Abstract

Abstract
Tunneling construction operations are considered dynamic and complex processes. The success of tunneling construction projects is affected by essential factors. Various methods have been developed in the past, such as simulation models that facilitate and improve the tunneling construction processes and consequently mitigate potential time and cost overruns. Proper selection of excavation method is among the most important factors in tunneling project success. Current practices in selecting the best possible technique for excavation are based on the highest productivity rate as well as the availability of resources. Many of these techniques neglect the interdependencies and concurrency of influencing factors in selecting the best possible excavation method.
In this research, a new method for selecting the most efficient excavation method for tunnels is developed. The method considers a series of significant factors in tunneling construction - namely length, cross-sectional area, geotechnical characteristics depth of the tunnel, and level of water table - and a variety of excavation methods, such as different types of TBMs, Road-header, and drilling and blasting.

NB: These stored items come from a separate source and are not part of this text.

ML estimates for known or invented materials (not simulated directly).

When Hf3Nb9Ag4B8 (P31m) is calculated with ML-DFT (r2SCAN), the resistivity times mean free path along best axis is 18.8 ×10⁻¹⁶ Ω m².
We ran ML-DFT (r2SCAN) on CoPd₂Be₃ (P6̄m2) and found that its resistivity times mean free path along best axis is 11.8 ×10⁻¹⁶ Ω m².
When CaBi₄S₈ (R3̄m) is calculated with ML-DFT (r2SCAN), the resistivity times mean free path along best axis is 34.9 ×10⁻¹⁶ Ω m².
We ran ML-DFT (r2SCAN) on Ca₂Pd₄CuGa₃ (P4̄m2) and found that its resistivity times mean free path along best axis is 13.2 ×10⁻¹⁶ Ω m².
When MgSc4Al3 (C2/m) is calculated with ML-DFT (r2SCAN), the resistivity times mean free path along best axis is 19.3 ×10⁻¹⁶ Ω m².
When FeNi₅Ba₂ (I4/mmm) is calculated with ML-DFT (r2SCAN), the resistivity times mean free path along best axis is 17.4 ×10⁻¹⁶ Ω m².
We ran ML-DFT (r2SCAN) on Ca₂Au₄ZnRh₃ (P4̄m2) and found that its resistivity times mean free path along best axis is 16.2 ×10⁻¹⁶ Ω m².
When YPd₅Ge₃ (Cmcm) is calculated with ML-DFT (r2SCAN), the resistivity times mean free path along best axis is 17.3 ×10⁻¹⁶ Ω m².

Machine-learning estimates for possibly hypothetical materials

With ML-r2SCAN meta-GGA, we obtain for paired Y-on-Cd and Cd-on-Y antisites in yttrium cadmium phosphide (Y6Cd23P) (No. 225) (charge: 0) a formation energy of a close antisite pair of 1.80 eV.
Formula & Symmetry & System & Functional & Remark & Result \\
\hline
Fm-3m Li2Se (111)/F-43m TiCoSb (110) heterointerface & - & - & ML-r²SCAN+rVV10 with HSE06 band edges & - & hole barrier from the film into the substrate -1.98 eV \\
orthorhombic sodium bismuth disulfide & Ccc2 & - & ML-DFT-r2SCAN & - & CBM effective mass 0.28 m_e \\
rhombohedral Sb3AsS6 & R3m & - & ML-r²SCAN+rVV10 & - & CBM effective mass 0.31 m_e \\
ZrMo2 on AlGaSb2(001) & - & - & ML-DFT-r2SCAN & - & interfacial energy γ 0.38 J m⁻² \\
Pm-3m PrB6 (111) contact to R-3m Ge4As2Te7 (0001) & - & - & ML-r²SCAN+rVV10 with HSE06 band edges & this method failed a lab check; 4f levels left out & Schottky barrier to the conduction band -0.06 eV \\
orthorhombic Hg2GaCl5 & Cmme & - & ML-r²SCAN+rVV10 & - & Tr(κ_L)/3 of the isotopically pure material at room temperature (BTE, r2SCAN functional) 0.45 W m-1 K-1 \\
monoclinic Sr29Ac2O32 & C2/m & - & ML-r²SCANh & - & static ε_r 17.9 \\
orthorhombic Rb2MgTe2 & Ibam & neutral tellurium vacancy (V_Te), Te-rich chemical potentials & ML-r²SCAN+rVV10 & - & defect formation enthalpy ΔH_f 3.96 eV \\
tetragonal Si4Zn5 & I4/mmm & Zn_i diffusion, path: the easiest & ML-r²SCAN on a learned potential's paths & - & migration barrier 0.18 eV \\
orthorhombic CaSnN2 & Pna21 & - & ML-DFT-HSE06 & - & high-frequency dielectric constant ε_∞ 5.11 \\
amorphous Si0.12As0.38Se0.5 & - & - & an ML model of a learned potential & - & ρ_mass 3.82 g/cc \\
tetragonal Mn9V3Ni3N4 & P-4m2 & - & ML-DFT-PBEsol & - & intrinsic resistivity at 300 K 100 μΩ-cm \\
amorphous Zn0.39Al0.3Sn0.16Ge0.15O1.46; ML-r2SCAN+rVV10 (remark: a learned potential made the glass); formation energy: -2.1 eV/atom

Estimates, from a fitted model

In contrast, Mg3Al0.29GaFe0.71O6 has an ML-estimated effective electron mass of 4.08 m₀.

Values estimated by a neural network for known or invented materials:

Compound	Method	Remark	Estimated optical band gap (Tauc) [eV]
Si0.67Hf0.33ON0.67 glass	ML-r2SCAN with HSE06's shift	a learned potential made the glass; this method failed a lab check	4.25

# ML estimates for materials that may not exist (not simulated directly)

Within ML-r²SCAN, Fe2Rh in P4/mmm is found to have a plasma energy of 5.42 eV.

Within ML-r²SCAN, Cr4MoZr in F-43m, no. 216 is found to have a formation energy from the elements of 0.26 eV atom⁻¹.

Within ML-r²SCAN+D4, HfGe3Sb8Te8S3 in P-1 is found to have an estimated bandgap of 0.39 eV.

Ga3ScZr4O14 in P21/c, no. 14 was studied in ML-r²SCAN, where its ε_inf equals 4.57.

Hf2Ba in I41/amd, no. 141 was studied in ML-r²SCAN, where its intrinsic resistivity at 300 K equals 104 micro-ohm cm.

Within ML-r²SCAN+rVV10, MoTe3O12 in P-1, no. 2 is found to have an isotope-pure κ_ph at T = 300 K, averaged over directions (BTE, r2SCAN) of 33 W m⁻¹ K⁻¹.

amorphous Mg39Si37Y16Ni8 oxide was studied in ML-r²SCAN (remark: a learned potential made the glass), where its estimated electronic band gap taking tail states into account equals 4.03 eV.

Rh2YGe2 (101) in I4/mmm, no. 139 was studied in ML-r²SCAN, where its work function Φ equals 3.70 eV.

{"compound": "Al1 C2 Ta4", "space_group": "Pbcn", "method": "ML-r2SCAN", "lowest plasma frequency ω_p [eV]": 2.20}
{"compound": "Amm2 BaTiO3(100) on I4/mmm Sr2ZrO4(001)", "method": "ML-r2SCAN+rVV10", "shortest interatomic distance across the interface [Å]": 1.88}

Machine-learning estimates for known or invented materials (not first-principles results)

YCuAl4Ge2 in R-3m
functional: ML-DFT (r2SCAN)
transverse acoustic velocity: 3.7 km/s

rhombohedral Ta4V7O8 in R-3m, #166
functional: ML-DFT (r2SCAN)
transverse acoustic velocity: 3.6 km/s

Sc4MgRhCu2 in R-3m
functional: ML-DFT (r2SCAN)
transverse acoustic velocity: 2.6 km/s

cubic Ti6Co16Ge7 in Fm-3m, #225
functional: ML-DFT (r2SCAN)
transverse acoustic velocity: 3.5 km/s

YbCuSi in P-62m
functional: ML-DFT (r2SCAN)
transverse acoustic velocity: 2.4 km/s

monoclinic CuNi4Ge4PtRh2 in Pm, #6
functional: ML-DFT (r2SCAN)
transverse acoustic velocity: 2.4 km/s

tetragonal SrMnRhCa2 in I-4m2, #119
functional: ML-DFT (r2SCAN)
transverse acoustic velocity: 2.1 km/s

monoclinic NiZn2AsI6 in C2/c, #15
functional: ML-DFT (r2SCAN)
transverse acoustic velocity: 1.3 km/s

Output of a DFT surrogate for possibly hypothetical materials (not simulated directly):

ML-r2SCAN meta-GGA run on Hf3Zn2O (#213), neutral O vacancy, μ_O at the O-rich limit finished: defect formation energy = 5.89 eV
ML-r2SCAN meta-GGA run on a-P2O5-ZrO2-MgO (47.1 mol% ZrO2 and 5.9 mol% MgO, balance P2O5) (remark: a learned potential made the glass) finished: static dielectric constant = 8.1
ML-r2SCAN meta-GGA run on Sr4Cu3Sn13Pd6Au3 (132) (#65) finished: surface formation energy = 0.73 J/m²
ML-r2SCAN+rVV10 run on Li2SiSe3 (Cc) (remark: without LO-TO splitting) finished: top zone-centre optical mode = 484 cm^-1
ML-r2SCAN with HSE06 band edges run on ScSn2 on Ge(111) (remark: this method failed a lab check) finished: Schottky barrier height for electrons = 0.33 eV
ML-r2SCAN meta-GGA run on amorphous B91P9 (remark: a learned potential made the glass) finished: density ρ = 4.47 g/cm^3
ML-r2SCAN meta-GGA run on PdAuZn2 (012) (#51) finished: surface formation energy = 1.09 J/m²
ML-HSE06 hybrid DFT run on K2H2Po (010) (#15), from the bulk band edges finished: VBM depth below vacuum = 4.42 eV
ML-r2SCAN+rVV10 run on TiAl3-type NbGa3(101)/rhombohedral RbLuS2(10-14) junction (remark: this method failed a lab check) finished: interfacial work of separation = 0.90 J/m²
ML-r2SCAN meta-GGA run on BaTi6Cd2O15 (P2/c) (remark: without LO-TO splitting) finished: top zone-centre optical mode = 859 cm^-1
ML-HSE06 hybrid DFT run on TlGaO3 (#148) finished: predicted band gap Eg = 1.56 eV
ML-r2SCAN meta-GGA run on ZnSc4Ti(AsO4)6 (Cm), (11-2) surface finished: VBM depth below vacuum = 7.53 eV
ML-HSE06 with spin–orbit coupling run on AlAs1−xPx (x = 0.125)/GaAs1−xPx (x = 0.3125) (substrate: GaAs(001)) (remark: this method failed a lab check) finished: valence band offset ΔEv (positive if lower in GaAs0.6875P0.3125) = -0.55 eV
ML-r2SCAN+rVV10 with HSE06 band edges run on cubic MgSe(100) on top of hexagonal MoSe2(0001) finished: valence band offset ΔEv (positive if lower in MoSe2) = -0.17 eV
ML-HSE06 with spin–orbit coupling run on Si/Si0.625Ge0.25Sn0.125 (substrate: Si0.625Ge0.375(001)) (remark: this method failed a lab check) finished: conduction band offset ΔEc (positive if lower in Si) = 0.30 eV
ML-r2SCAN with HSE06 band edges run on Pd2B on InGaP2(110) (remark: this method failed a lab check) finished: Schottky barrier height for electrons = 0.89 eV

A fitted model's guesses for materials that may not exist (not simulated directly)

ML-r²SCAN run on Li2RhMg (F-43m) finished: B/G ratio = 2.45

V2PrRb3O8 (P-3m1) by ML-r2SCAN + SOC => conduction-band spin-splitting coefficient α 0.000 eV Å
ZrCdK2F8 (P-31m) by ML-r2SCAN + SOC => conduction-band spin-splitting coefficient α 0.000 eV Å
TiScAgTe4 (I-4) by ML-r2SCAN + SOC => conduction-band spin-splitting coefficient α 0.133 eV Å
PbCs2I2Br4 (I4/mmm) by ML-r2SCAN + SOC => conduction-band spin-splitting coefficient α 0.000 eV Å
Bi2CaMn2 (P-3m1) by ML-r2SCAN + SOC => conduction-band spin-splitting coefficient α 0.000 eV Å
SrY2PdO6 (P21/c) by ML-r2SCAN + SOC => conduction-band spin-splitting coefficient α 0.000 eV Å
La2LiRbTe4 (Cmcm) by ML-r2SCAN + SOC => conduction-band spin-splitting coefficient α 0.000 eV Å
SrBa3Se3S (P21/m) by ML-r2SCAN + SOC => conduction-band spin-splitting coefficient α 0.000 eV Å
AgSc5S8 (I-4) by ML-r2SCAN + SOC => conduction-band spin-splitting coefficient α 0.056 eV Å
DyGaO3 (Pnma) by ML-r2SCAN + SOC => conduction-band spin-splitting coefficient α 0.000 eV Å
CsFeC3N3 (Fm-3m) by ML-r2SCAN + SOC => conduction-band spin-splitting coefficient α 0.000 eV Å
K2Be2Si3O9 (Pnma) by ML-r2SCAN + SOC => conduction-band spin-splitting coefficient α 0.000 eV Å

## YPOS (space group P2221)
ML-DFT-r2SCAN results
G: 36 GPa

Properties predicted by machine learning for possibly hypothetical materials (not simulated directly):

ML-r2SCAN+rVV10 shifted to the HSE06 gap run on K4NaBr5 (space group I4) finished: Abbe's number = 37.9
ML-r2SCAN+rVV10 shifted to the HSE06 gap run on rhombohedral SrGa2O(BO3)2 (space group R-3c, No. 167) finished: Abbe's number = 60.1
ML-r2SCAN shifted to the HSE06 gap run on Rb2Mo2O7 (space group P-1) finished: Abbe's number = 28.4
ML-r2SCAN shifted to the HSE06 gap run on triclinic Rb3PdNb4(PO4)8 (space group P1, No. 1) finished: Abbe's number = 22.2
ML-r2SCAN+U shifted to the HSE06 gap run on cubic Cs2ThI3Cl3 (space group Fm-3m, No. 225) finished: Abbe's number = 25.2
ML-r2SCAN shifted to the HSE06 gap run on KGaBeF6 (space group P21/m) finished: Abbe's number = 119
ML-r2SCAN+rVV10 shifted to the HSE06 gap run on monoclinic CsTlCu2ZrTe4 (space group P2, No. 3) finished: Abbe's number = 5.94
ML-r2SCAN shifted to the HSE06 gap run on monoclinic Na2Sm6O9F2 (space group Cc, No. 9) finished: Abbe's number = 44.4
ML-r2SCAN shifted to the HSE06 gap run on rhombohedral BaReSbO7 (space group R-3, No. 148) finished: Abbe's number = 23.0
ML-r2SCAN+rVV10 shifted to the HSE06 gap run on triclinic PdH2Br4 (space group P-1, No. 2) finished: Abbe's number = 7.2
ML-r2SCAN+rVV10 shifted to the HSE06 gap run on orthorhombic RbN2H5S2O6 (space group P2_12_12_1, No. 19) finished: Abbe's number = 82
ML-r2SCAN+rVV10 shifted to the HSE06 gap run on monoclinic Rb2BeBr4 (space group P2_1/m, No. 11) finished: Abbe's number = 42.0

The factors used in the developed method were constructed based on knowledge extracted from literature and gained from interviews with experts and an online survey. The survey gathered data on the relative importance of the set of selection factors for different soil and project conditions. The collected information was used as input to a developed MCA model (AHP, TOPSIS) that ranked the methods based on their respective suitability for the project at hand to select the most appropriate equipment. The developed method is applied to real case studies to demonstrate its use and highlight its essential features. Also a sensitivity analysis was carried out on each of the case studies, to identify and analyze the most sensitive tunneling variables affecting equipment selection. Based on sensitivity analysis geotechnical condition is the most sensitive factors among all effective variables in both case studies. In the Montreal-Laval Metro Extension, the selected method was Road Header, and in the Spadina Subway project EPB Mixed Shield was selected as the most favorable method of excavation. These results confirm the actually selected excavation methods on the two projects, and indicate that the developed method is reliable.